# Making many added variable plots with purrr and ggplot2

Last week two of my consulting meetings ended up on the same topic: making added variable plots.

In both cases, the student had a linear model of some flavor that had several continuous explanatory variables. They wanted to plot the estimated relationship between each variable in the model and the response. This could easily lead to a lot of copying and pasting of code, since they want to do the same thing for every explanatory variable in the model. I worked up some example code showing an approach on how one might automate the task in R with functions and loops, and thought I’d generalize it for a blog post.

## Table of Contents

- The basics of added variable plots
- R packages
- The linear model
- The explanatory variables
- A function for making a prediction dataset
- Making a prediction dataset for each variable
- Calculate model predictions for each variable
- Making one added variable plot
- Build a plotting function
- Making all the plots
- Just the code, please

# The basics of added variable plots

Added variable plots (aka partial regression plots, adjusted variable plots, individual coefficient plots), are “results” plots. They are plots showing the estimated relationship between the response and an explanatory variable *after accounting for the other variables in the model*. If working with only two continuous explanatory variables, a 3-dimensional plot could be used in place of an added variable plot (if one likes those sorts of plots 😃). Once there are many variables in the model, though, we don’t have enough plotting dimensions to show how all the variables relate to the response simultaneously and so we often use variable plots to show the fitted relationships.
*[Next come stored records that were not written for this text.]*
Computed values

According to optB88-vdW//r2SCAN+rVV10, the reaction [C2H5S2]* + MoO2Cl2 → Cl* + [C2H5S2]MoO2Cl at a full inhibitor layer of 1,2-ethanedithiol (bound by ethanedithiol + OH* → C2H5S2* + H2O; 2.7 per nm²) on a-Al2O3 with a surface OH coverage of 7.2 per nm² (1.11 nm² periodic slab model) (remark: not checked against measurements; one patch of a glass that a learned potential made; the separated products may be too high; the slab has a lower form) has a ΔE, separated reactants → separated products of 0.02 eV. At the r2SCAN+rVV10//rev-vdW-DF2 level, the reaction cyclo[CCHCHCHCH]* → CHCHCHCCH* on Al-terminated RuAl(100) (remark: not checked against measurements) shows a ΔE_rxn (species adsorbed separately) of 0.73 eV. At the HSE06-D3(BJ)//r2SCAN+rVV10 with a CCSD(T) cluster correction level, the reaction GeH3* + H* → GeH2* + H2(g) (elimination from an adsorbed fragment; the group's H leaves with the other site's H, and its Ge atom bonds to that site) at two neighbouring rebonded atoms at a step's foot (Si-GeH3 and Si-H) on otherwise H-passivated Si(001)-2×1 surface with rebonded SB steps (4.73 nm² simulation cell) (remark: not checked against measurements) shows a reaction energy including product desorption of 1.18 eV, a reaction energy, final state = products on the surface before desorption of 1.11 eV and a desorption energy of the gaseous product of 0.07 eV. At the r2SCAN+rVV10//rev-vdW-DF2 level, the reaction SiH3Cl* → SiH3* + Cl* on Si-terminated ZrSi2(021) (axes c < a < b) (remark: not checked against measurements) shows a ΔE_rxn (species adsorbed separately) of -1.72 eV.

zincblende SiGe (F-43m), complex of an interstitial H atom and a B-for-Ge substitution, an ordered alloy, charge 0, C3v symmetry by RPBE at r2SCAN's lattice → bond length r(H–B) at the defect centre (64-site cell, one-point Brillouin-zone sampling) 1.334 Å
c-silicon, complex of an interstitial H atom and substitutional B, charge 0, C3v symmetry by DFT (r2SCAN) → bond length r(H–B) at the defect centre (64-site cell, one-point Brillouin-zone sampling) 1.338 Å, total spin moment m_spin 0 μ_B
First-principles data

LaLu5N6 (C2/m, #12) by DFT (r2SCAN) => mean distance from Lu to its 6 nearest neighbours 2.403 Å
Lu3ScCS3 (Amm2, #38) by DFT (r2SCAN) => mean distance from Lu to its 6 nearest neighbours 2.639 Å
Y3LuAs2SbBi (Pm, #6) by DFT (r2SCAN) => mean distance from Lu to its 6 nearest neighbours 2.984 Å, mean distance from Y to its 6 nearest neighbours 3.015 Å
Lu5ScHf2N8 (Immm, #71) by DFT (r2SCAN) => mean distance from Lu to its 6 nearest neighbours 2.338 Å
YLuGe2O7 (C2, #5) by DFT (r2SCAN) => mean distance from Lu to its 6 nearest neighbours 2.223 Å, mean distance from Y to its 6 nearest neighbours 2.287 Å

compound, system, functional, remark, result
gaseous Ta(NtBu)(NEtMe)⁻, "doublet, anion of: (tert-butylimido)(ethylmethylamido)tantalum", ωB97X-D3(BJ), -, E_ZPE 6.401 eV
gaseous GeCl2Br2⁻, "doublet, anion of: dibromodichlorogermane", ωB97X-D3(BJ), -, E_ZPE 0.099 eV; min. harmonic vib. freq. 49 cm-1; maximum harmonic vibrational wavenumber 367 cm-1
gaseous NEtMe⁻, "singlet, anion of: ethylmethylaminyl radical", ωB97X-D3(BJ), -, E_ZPE 2.820 eV
gaseous BOCl⁺, "doublet, cation of: chlorooxoboron", ωB97X-D3(BJ), -, E_ZPE 0.192 eV
gaseous GaMe2⁺, "singlet, cation of: dimethylgallium", ωB97X-D3(BJ), -, E_ZPE 1.965 eV
gaseous HfBr(NMe2)3⁻, "doublet, anion of: bromotris(dimethylamido)hafnium", ωB97X-D3(BJ), the ion is at best metastable, E_ZPE 6.626 eV
gaseous Zn(OH)(dmap), name: (1-dimethylamino-2-propoxo)(hydroxo)zinc, ωB97X-D3(BJ), -, E_ZPE 5.082 eV
gaseous GeCl3(NiPr2)⁺, "doublet, cation of: trichloro(diisopropylamino)germane", ωB97X-D3(BJ), -, E_ZPE 5.471 eV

Calculations on an O atom (bonded to 2 In and 1 Ga; 2.93 Å from the defect) at an O vacancy (charge 0; the missing O was bonded to 2 In and 1 Ga; nearest metals Ga at 1.5 Å, In at 1.8 Å, In at 2.4 Å, Zn at 3.2 Å and Zn at 3.2 Å) in a-InGaZnO4 (cooling rate 3 K/ps) with DFT-r2SCAN (remark: such values missed their lab check; a learned potential made the glass) yield an electric quadrupole coupling constant C_Q of the O-17 nucleus of 3.95 MHz and a quadrupole asymmetry parameter η of 0.48.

DFT results

Crystal; Symmetry; Method; Result
Cu2PSe3; Imm2; r2SCAN meta-GGA; "mean Bader atomic volume of copper 15.1 Å³; mean Bader atomic volume of phosphorus 17.3 Å³; mean Bader atomic volume of selenium 25.3 Å³"
Rh2B; Fdd2; r2SCAN meta-GGA; "mean Bader atomic volume of rhodium 14.4 Å³; mean Bader atomic volume of boron 6.5 Å³"
GeNbTe6; C2/m; r²SCAN+rVV10; "mean Bader atomic volume of germanium 18.5 Å³; mean Bader atomic volume of niobium 14.9 Å³; mean Bader atomic volume of tellurium 33.4 Å³"
ZrPdIn; P63/mmc; r2SCAN meta-GGA; "mean Bader atomic volume of zirconium 15.8 Å³; mean Bader atomic volume of palladium 21.5 Å³; mean Bader atomic volume of indium 19.7 Å³"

There are packages available for making added variable plots in R, such as **effects** and **visreg**. I like a bit more flexibility, which I get by making my own plots. To do this I need to extract the appropriate predictions and confidence intervals from the model.

When making an added variable plot, it is fairly standard to make the predictions with all other variables fixed to their medians or means. I use medians today. Note that in my example I’m demonstrating code for the relatively simple case where there are no interactions between continuous variables in the model. Continuous-by-continuous interactions would involve a more complicated set-up for making plots.

# R packages

The main workhorses I’m using today is **purrr** for looping through variables/lists and **ggplot2** for plotting. I also use helper functions from **dplyr** for data manipulation and **broom** for getting the model predictions and standard errors.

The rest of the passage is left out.